Your assignment: Write out the material in full, matching each line exactly.

Source data:
[Start of section]
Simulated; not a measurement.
{"formula": "Sn3Sb2Se6", "space_group": "P-3", "property": "lattice thermal conductivity", "of": {"temperature_K": 300}, "method": {"name": "harmonic phonons by finite displacements in r²SCAN+rVV10", "program": "Our DFT code for the forces and phonopy 4.13 for the interpolation, with our own scripts for the force constants and sums", "known_error": "In our tests of r²SCAN, 11 of 136 crystals with a measured structure had an imaginary mode, and in 7 crystals whose lowest mode was at 20i to 73i cm⁻¹, VASP's lay within 9 cm⁻¹ of it."}, "notes": ["The electrons are smeared by 0.15 eV, which weakens any anomaly that comes from the Fermi surface.", "In a metal an imaginary mode can depend on the functional: in our test on a compound without moments, one of about 70i cm⁻¹ in r²SCAN was a real 75 in PBEsol.", "The k-points can move a metal's low modes far: in our tests a denser mesh raised one by half in one metal, and made a large imaginary one real in another.", "The values leave out spin–orbit coupling."], "caution": "The crystal's structure or ground state is in some doubt; see the notes after the results.", "values": {"conductivity_W_per_m_K": null}, "structure": {"cell": {"a": 7.335, "c": 6.886}, "sites": [["Sn", "1a", 0, 0, 0], ["Sn", "2d", "1/3", "2/3", 0.4506], ["Sb", "2d", "1/3", "2/3", 0.952], ["Se", "6g", 0.0634, 0.3492, 0.7382]], "relaxed_in": "r²SCAN+rVV10", "starting_structure": "a calculated one from the Alexandria database"}, "ground_state": {"method": "r²SCAN+rVV10", "program": "our DFT code", "energy_above_hull_meV_per_atom": 96, "magnetic_order": "none"}, "notes_on_the_results": {"notes": ["No conductivity was calculated, since the Boltzmann equation needs every phonon to be real.", "There are imaginary modes at 1 of the 4 wavevectors that were calculated. The lowest calculated mode is 12i cm⁻¹ at M. It has 58% of its kinetic energy on Se, 26% on Sn and 16% on Sb. Se moves furthest. So the crystal, as calculated, would probably distort at 0 K, unless zero-point motion prevents it. Heat can make such a structure stable, which harmonic phonons can't show.", "The remaining notes are on the crystal's structure and ground state.", "The ground state's bands, in r²SCAN+rVV10, touch or overlap only slightly, and that functional can close a real gap."]}, "run_times": {"this_property": ["Our DFT code, r²SCAN+rVV10 single point, 74 runs: from 17 s (11 atoms, 216 k-points) to 3.7 min (22 atoms, 288 k-points) on 16 vCPUs, summing to 1.8 h.", "phonopy, phonon spectrum and thermal properties from given force constants (11 atoms): 2 s on 4 vCPUs (AMD EPYC).", "phonopy, phonon density of states from given force constants (11 atoms): 2 s on 4 vCPUs (AMD EPYC).", "Together these used 28 vCPU-hours."]}}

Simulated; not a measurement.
{"formula": "Fr2CeAg2Te4", "space_group": "C2/m", "property": "Bader charges", "method": {"name": "r²SCAN+rVV10, with Bader's analysis of the density", "program": "our DFT code", "known_error": "In our tests on over 100 crystals, our DFT code's and VASP's mean charges of an element differed by 0.01 e in the median, and by about 0.3 e at most, in perchlorates, where our DFT code's match a calculation with all the electrons."}, "notes": ["Sites are numbered by element in the order of the structure's list, and are given only where an element's atoms differ by 0.05 e or more.", "A Bader charge is not an oxidation state: in a salt it's usually smaller, and in an alloy it also counts how the atoms share the space.", "Our own script averages the atoms' charges, and gives any maximum of the density on a bond between two like atoms of a non-metal or metalloid to those atoms.", "The values leave out spin–orbit coupling.", "The remaining notes are on the crystal's structure and ground state.", "Nearly all the compounds of Fr from which the hull is built are copies of like elements' compounds, so a missing competing phase is likelier than usual.", "r²SCAN leaves the 4f electron of trivalent Ce at the Fermi level, which can make an insulator a metal. A partly filled 4f shell has several states in r²SCAN, and a calculation can end in one that is up to 0.1 eV per atom above the lowest.", "The ground state's two gaps alone don't show whether spin–orbit coupling has inverted the bands.", "r²SCAN+rVV10 puts Cu's and Ag's filled d levels too high, so such a compound's gap is typically 0.6 to 1.1 eV too narrow, and can close."], "caution": "The crystal's structure or ground state is in some doubt; see the notes after the results.", "structure": {"cell": {"a": 16.531, "b": 4.569, "c": 9.057, "beta": 108.02}, "sites": [["Fr", "4i", 0.136, 0, 0.5668], ["Ag", "4i", 0.3193, 0, 0.0164], ["Ce", "2a", 0, 0, 0], ["Te", "4i", 0.1922, 0, 0.1751], ["Te", "4i", 0.4855, 0, 0.2258]], "relaxed_in": "r²SCAN+rVV10", "starting_structure": "a guess, made by putting other elements into another crystal's structure, with its cell estimated from like compounds, by learned potentials and a fit to DFT's volumes"}, "values": {"mean_charges_e": {"Fr": 0.76, "Ag": 0.1, "Ce": 1.7, "Te": -0.86}, "charges_of_unlike_sites_e": {"Te1": -0.76, "Te2": -0.95}, "mean_basin_volumes_Å3": {"Fr": 43.3, "Ag": 22.6, "Ce": 21.3, "Te": 43.0}}, "ground_state": {"method": "r²SCAN+rVV10", "program": "our DFT code", "energy_above_hull_meV_per_atom": 0, "magnetic_order": "none"}, "notes_on_the_results": {"notes": ["The remaining notes are on the crystal's structure and ground state.", "Its Ce comes out tetravalent, with no moment, which is doubtful in a compound without N, O, F or Cl: in our tests Ce was trivalent in all 30 such compounds that had a gap and a measured structure, though most of their formulas ask for that. So the real crystal, if it exists, may have moments on Ce, and then a narrower gap or none, whatever the method's usual error."]}, "run_times": {"this_property": ["Our DFT code, r²SCAN+rVV10 single point with Bader charges (9 atoms, 135 k-points): 16 s on 16 vCPUs (AMD EPYC)."]}}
[End of section]
Exercise output:
Simulated; not a measurement.
{"formula": "Sn3Sb2Se6", "space_group": "P-3", "property": "lattice thermal conductivity", "of": {"temperature_K": 300}, "method": {"name": "harmonic phonons by finite displacements in r²SCAN+rVV10", "program": "Our DFT code for the forces and phonopy 4.13 for the interpolation, with our own scripts for the force constants and sums", "known_error": "In our tests of r²SCAN, 11 of 136 crystals with a measured structure had an imaginary mode, and in 7 crystals whose lowest mode was at 20i to 73i cm⁻¹, VASP's lay within 9 cm⁻¹ of it."}, "notes": ["The electrons are smeared by 0.15 eV, which weakens any anomaly that comes from the Fermi surface.", "In a metal an imaginary mode can depend on the functional: in our test on a compound without moments, one of about 70i cm⁻¹ in r²SCAN was a real 75 in PBEsol.", "The k-points can move a metal's low modes far: in our tests a denser mesh raised one by half in one metal, and made a large imaginary one real in another.", "The values leave out spin–orbit coupling."], "caution": "The crystal's structure or ground state is in some doubt; see the notes after the results.", "values": {"conductivity_W_per_m_K": null}, "structure": {"cell": {"a": 7.335, "c": 6.886}, "sites": [["Sn", "1a", 0, 0, 0], ["Sn", "2d", "1/3", "2/3", 0.4506], ["Sb", "2d", "1/3", "2/3", 0.952], ["Se", "6g", 0.0634, 0.3492, 0.7382]], "relaxed_in": "r²SCAN+rVV10", "starting_structure": "a calculated one from the Alexandria database"}, "ground_state": {"method": "r²SCAN+rVV10", "program": "our DFT code", "energy_above_hull_meV_per_atom": 96, "magnetic_order": "none"}, "notes_on_the_results": {"notes": ["No conductivity was calculated, since the Boltzmann equation needs every phonon to be real.", "There are imaginary modes at 1 of the 4 wavevectors that were calculated. The lowest calculated mode is 12i cm⁻¹ at M. It has 58% of its kinetic energy on Se, 26% on Sn and 16% on Sb. Se moves furthest. So the crystal, as calculated, would probably distort at 0 K, unless zero-point motion prevents it. Heat can make such a structure stable, which harmonic phonons can't show.", "The remaining notes are on the crystal's structure and ground state.", "The ground state's bands, in r²SCAN+rVV10, touch or overlap only slightly, and that functional can close a real gap."]}, "run_times": {"this_property": ["Our DFT code, r²SCAN+rVV10 single point, 74 runs: from 17 s (11 atoms, 216 k-points) to 3.7 min (22 atoms, 288 k-points) on 16 vCPUs, summing to 1.8 h.", "phonopy, phonon spectrum and thermal properties from given force constants (11 atoms): 2 s on 4 vCPUs (AMD EPYC).", "phonopy, phonon density of states from given force constants (11 atoms): 2 s on 4 vCPUs (AMD EPYC).", "Together these used 28 vCPU-hours."]}}

Simulated; not a measurement.
{"formula": "Fr2CeAg2Te4", "space_group": "C2/m", "property": "Bader charges", "method": {"name": "r²SCAN+rVV10, with Bader's analysis of the density", "program": "our DFT code", "known_error": "In our tests on over 100 crystals, our DFT code's and VASP's mean charges of an element differed by 0.01 e in the median, and by about 0.3 e at most, in perchlorates, where our DFT code's match a calculation with all the electrons."}, "notes": ["Sites are numbered by element in the order of the structure's list, and are given only where an element's atoms differ by 0.05 e or more.", "A Bader charge is not an oxidation state: in a salt it's usually smaller, and in an alloy it also counts how the atoms share the space.", "Our own script averages the atoms' charges, and gives any maximum of the density on a bond between two like atoms of a non-metal or metalloid to those atoms.", "The values leave out spin–orbit coupling.", "The remaining notes are on the crystal's structure and ground state.", "Nearly all the compounds of Fr from which the hull is built are copies of like elements' compounds, so a missing competing phase is likelier than usual.", "r²SCAN leaves the 4f electron of trivalent Ce at the Fermi level, which can make an insulator a metal. A partly filled 4f shell has several states in r²SCAN, and a calculation can end in one that is up to 0.1 eV per atom above the lowest.", "The ground state's two gaps alone don't show whether spin–orbit coupling has inverted the bands.", "r²SCAN+rVV10 puts Cu's and Ag's filled d levels too high, so such a compound's gap is typically 0.6 to 1.1 eV too narrow, and can close."], "caution": "The crystal's structure or ground state is in some doubt; see the notes after the results.", "structure": {"cell": {"a": 16.531, "b": 4.569, "c": 9.057, "beta": 108.02}, "sites": [["Fr", "4i", 0.136, 0, 0.5668], ["Ag", "4i", 0.3193, 0, 0.0164], ["Ce", "2a", 0, 0, 0], ["Te", "4i", 0.1922, 0, 0.1751], ["Te", "4i", 0.4855, 0, 0.2258]], "relaxed_in": "r²SCAN+rVV10", "starting_structure": "a guess, made by putting other elements into another crystal's structure, with its cell estimated from like compounds, by learned potentials and a fit to DFT's volumes"}, "values": {"mean_charges_e": {"Fr": 0.76, "Ag": 0.1, "Ce": 1.7, "Te": -0.86}, "charges_of_unlike_sites_e": {"Te1": -0.76, "Te2": -0.95}, "mean_basin_volumes_Å3": {"Fr": 43.3, "Ag": 22.6, "Ce": 21.3, "Te": 43.0}}, "ground_state": {"method": "r²SCAN+rVV10", "program": "our DFT code", "energy_above_hull_meV_per_atom": 0, "magnetic_order": "none"}, "notes_on_the_results": {"notes": ["The remaining notes are on the crystal's structure and ground state.", "Its Ce comes out tetravalent, with no moment, which is doubtful in a compound without N, O, F or Cl: in our tests Ce was trivalent in all 30 such compounds that had a gap and a measured structure, though most of their formulas ask for that. So the real crystal, if it exists, may have moments on Ce, and then a narrower gap or none, whatever the method's usual error."]}, "run_times": {"this_property": ["Our DFT code, r²SCAN+rVV10 single point with Bader charges (9 atoms, 135 k-points): 16 s on 16 vCPUs (AMD EPYC)."]}}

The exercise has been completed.